The 50,000th Nissan Leaf has rolled of the production line at the company’s Sunderland plant, just three years after production of the model started. The flagship factory not only builds the best-selling EV, but also the batteries that power them.
UK built Leafs are exported to 23 markets around the world including locations such as Western Europe – the 50,000th model went to a customer in France – Argentina, Iceland, Israel and Taiwan.
Production at the Nissan site supports more than 2,000 jobs for the company and suppliers, while the factory will continue to be important for the Japanese manufacturer as future generation batteries are confirmed for production in Sunderland after a further £26.5 million investment was confirmed recently.
Paul Willcox, Chairman of Nissan Europe said: “What Nissan is doing today with electric vehicle technology is more advanced than any other car manufacturer. This milestone is another first for Nissan and for our team in Sunderland. No other brand has Nissan’s experience or expertise in both battery and vehicle production, and I’m thrilled that over 50,000 customers in Europe share our vision for a zero-emission future.”
The Nissan Leaf first went on sale five years ago as the first mass-market electric vehicle to go on sale, and remains the best-selling EV around the world with almost 220,000 vehicles sold.

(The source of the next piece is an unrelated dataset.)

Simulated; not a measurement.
{"formula": "Ge3N4", "space_group": "P31c", "property": "point defect", "of": {"defect": "Sb on Ge's site", "site": ["Ge", "6c", 0.0823, 0.5115, 0]}, "method": {"name": "r²SCAN supercell at one k-point, searched from several starting structures in PBEsol, corrected for its size, and set against HSE06's band edges", "program": "VASP 6.6.1, with our DFT code for the band edges and the permittivity, and pydefect 0.10.1 for the correction", "known_error": "Twenty donors' levels were 0.15 eV from measured ones on average, but the seven deeper than 0.1 eV were 0.4 off and the worst 1.4; formation energies were 0.5 eV off for Schottky and Frenkel pairs, nearly all in halides, and a like calculation of neutral oxygen vacancies was 0.8 eV off."}, "notes": ["The remaining notes are on the crystal's structure and ground state.", "The gap in r²SCAN is typically 20 to 30% too narrow, by our tests."], "caution": "Some of these results are doubtful; see the notes after them.", "values": {"host_band_gap_eV": 3.8, "stable_charges": null, "transition_levels": [{"charges": "+1/0", "above_valence_band_eV": null, "below_conduction_band_eV": null}, {"charges": "0/-1", "above_valence_band_eV": null, "below_conduction_band_eV": null}], "formation_energy_with_fermi_level_at_valence_band_top_eV": {"+1": 0.44, "0": null, "-1": 6.61}, "formation_energy_with_fermi_level_in_mid_gap_eV": 2.33, "growth_for_these_energies": {"chemical_potentials_from_elements_at_0_K_eV": {"Sb": 0.0, "Ge": 0.0}, "in_equilibrium_with": ["elemental Ge", "elemental Sb"]}, "unpaired_electrons": {"+1": 0, "0": 1, "-1": 0}}, "structure": {"cell": {"a": 8.215, "c": 5.94}, "sites": [["Ge", "6c", 0.0823, 0.5115, 0], ["Ge", "6c", 0.0859, 0.8326, 0.2963], ["N", "2a", 0, 0, 0.2972], ["N", "2b", "1/3", "2/3", 0.9391], ["N", "6c", 0.0032, 0.6835, 0.0428], ["N", "6c", 0.0447, 0.3884, 0.2722]], "relaxed_in": "r²SCAN", "starting_structure": "a calculated one from the Materials Project"}, "ground_state": {"method": "r²SCAN", "program": "our DFT code", "energy_above_hull_meV_per_atom": 0, "magnetic_order": "none"}, "notes_on_the_results": {"notes": ["Charges from +1 to −1 were calculated, in a supercell of 84 atoms whose images lie 10.1 Å apart. There, at one mean-value k-point, away from Γ, VASP relaxed 13 defect structures with PBEsol, and then, with r²SCAN, the best at each charge that the defect held. A relaxation stops, often at its first step in the second functional, once it is predicted to gain under 4 meV more in the first or 8 meV in the second, and that gain is counted. One that runs out of steps may have up to 50 meV left. The size correction (after Kumagai and Oba) uses a static permittivity of 9.1 to 9.2 by axis. Of two sites it is on the one that is lowest at a charge of +1, by 0.31 eV in PBEsol. Its other charges were started only there, and on another site its levels may differ.", "Aligned by the mean electrostatic potential, HSE06's valence-band top lies 0.63 eV below r²SCAN's, and its conduction-band bottom 0.32 eV above r²SCAN's, whose gap is 2.84 eV with the supercell's settings. Unless it is said below, a deep level stays put while those edges move, so its depth changes by that edge's shift.", "At a charge of +1, it has 4 N at 1.95 to 1.98 Å, where Ge had 4 N at 1.84 Å. At a charge of −1, it has 3 N at 2.04 to 2.08 Å, where Ge had 4 N at 1.84 Å (of which 1 N is now 2.51 Å away), and lies 0.3 Å off the site, and one N atom has moved 1.1 Å away from the defect's site. At a charge of 0 the defect has the localised electron. 28% of its orbital is on one Sb, with 44% in all on three N nearby. The Sb's 4 bonds to N, of 1.95 to 1.98 Å, lengthen by between 0.04 and 0.10 Å.", "By these energies the crystal can't form from N₂ at 1000 K and 1 bar (−1.03 eV for N), so the growth that needs the least of that gas is taken, whether or not it is the best.", "The following capture's numbers are only for information, and aren't settled, since the energy of one of its two charges isn't. At a charge of 0 the defect can capture a hole from the valence-band top, which frees 3.08 eV. The atoms then move, by 2.8 amu^½ Å in mass-weighted distance, and give 1.04 eV to phonons, so the emission peaks at 2.04 eV. Of that relaxation, 0.19 eV is the correction for the cell's size, mostly for the ions' polarisation beyond it. The motion and its forces are only those within the cell. By the forces that set off that motion, the phonons' mean energy is 68 meV, and so the Huang–Rhys factor is 15. That makes the band 0.63 eV wide at half its height in the cold, and 0.67 eV at 300 K. The two states' parabolas cross 1.00 eV up, which is the classical barrier to capture without light. Any error in HSE06's gap passes into these energies.", "At a charge of 0 the electron is loosely trapped. In our tests such ones came out up to 1.1 eV deeper than in HSE06, so that charge's energy and levels aren't settled.", "These numbers aren't settled, and are only for information. The charges that came out stable are +1, 0 and −1. With the Fermi level at the valence-band top, the formation energy came out at 3.51 eV at a charge of 0. A localised carrier's energy is from an orbital of the distorted cell without it, and moves with its band edge from r²SCAN to HSE06. Counted from the valence-band top, the runs put the level (+1/0) at 3.08 eV and the level (0/−1) at 3.10 eV.", "Only the nearest neighbours are listed, so longer bonds may be left out. HSE06 often makes so wide a gap too narrow, by a few tenths of an eV or, in the widest, by over 2 eV, so levels may lie further from one edge or both than is given, and one just inside the true gap may be missed. The edges' error also passes into the formation energies of charged states, and of those with a shallow or localised carrier."]}, "run_times": {"this_property": ["Our DFT code, r²SCAN single point (28 atoms, 36 k-points): 20 s on 4 vCPUs (AMD EPYC).", "Our DFT code, HSE06 single point with band energies (28 atoms, 36 k-points, bands at 1 k-point): 1.8 min on 16 vCPUs (AMD EPYC).", "Our DFT code, r²SCAN single point with band energies (28 atoms, 80 k-points, bands at 4 k-points): 23 s on 4 vCPUs (AMD EPYC).", "Our DFT code, r²SCAN DFPT Γ-point phonons, permittivity and Born charges with their ground state (28 atoms, 80 k-points, further k-points of its own for the field's response): 2.8 min on 16 vCPUs (AMD EPYC).", "pydefect, finite-size charge corrections, 20 runs: 2 to 5 s each on 4 vCPUs, summing to 52 s.", "Its runs, timed or not, include those on the perfect crystal, and any on an element, but not those behind its hull of competing phases."]}}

UK Transport Minister Andrew Jones said: “This major milestone is great news for Nissan and yet another example of Britain leading the way in developing cleaner vehicle technology, which is good for the environment and supports jobs and growth. Our goal is for nearly every car to be zero emission by 2050 and we are investing £600 million in electric vehicles to make this a reality.”
The news comes as Nissan reveals plans to progress with energy storage solutions using both EVs and recycled Leaf batteries to allow customers cheaper and smarter electricity usage.